Like any good populist, both determined the people should decide. Just who was telling the truth and who was blowing hot air? That was for a panel of three impartial judges to determine, a panel that was to include me.

Maybe it was my public confession that I’m not a menudo fan that left a bad taste in their mouths. Or it could be that, as with most things involving politicians, the formation of a committee was weighed down and suffocated by discussion and compromise. Whatever the case, I never heard from them again.

No directions. No criteria. No deadline. Nada.

So I convened my own expert panel — myself, my mother and her gentleman caller. In addition to having free time and expendible income, my mother and GC happen to enjoy a good bowl of tripe soup. They’ll enjoy a bowl at least once or twice a month — which is twice as many times as I.

Mother takes her menudo seriously. She knows that any restaurant serving good menudo will run out before noon so she called La Sierra Cafe on Highland Avenue — Natividad’s choice — to make sure there would be plenty of soup on hand. Yes, they told her, the stove was fired up and menudo was cooking. But we were urged to arrive early because late-comers seldom find seating and the restaurant always runs out. The next morning a sign on La Sierra’s windows said the restaurant would not be open because of a nearby fire. A follow-up phone call went unanswered.

A quick query to Plaza’s in Chula Vista sent us racing south. Someone at Ramirez’s choice for tastiest menudo told my mom on the phone they made “the best” menudo in San Diego and if we arrived soon enough they’d prove it. Evidently we didn’t arrive soon enough. As we pulled into the parking lot the taco shop was closing. Something in the restaurant needed immediate fixing, the owner said. But if we returned the next day…

My mother glared at me.

“Hey, so, uh, who told you about these places?”

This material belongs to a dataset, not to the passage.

trigonal V3OsBe8(11-20) surface (P3m1) | ML-r2SCAN meta-GGA | E_surf 3.23 J m⁻²
rhombohedral SrLa2Si2Te2(10-17) surface (R-3m) | ML-r2SCAN meta-GGA | E_surf 0.55 J m⁻²
hexagonal Sc4Be3Si5(10-10) surface (P-6m2) | ML-r2SCAN meta-GGA | E_surf 1.62 J m⁻²
Ca2RuF8 (C2/m), (110) surface | ML-r2SCAN meta-GGA | E_surf 0.43 J m⁻²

I know the tone. It was the same tone I heard as a teen when my mom didn’t approve of the company I kept. It was a question posed just before one of them did something stupid. I muttered an apology but didn’t give up my sources.

“Mensos,” she said.

“You want good menudo? I’ll take you to the best menudo,” she said.

Twenty minutes later we were back in National City, waiting for a table outside Menuderia Don Vicente.

I don’t know if they serve the best menudo. But at least they were open.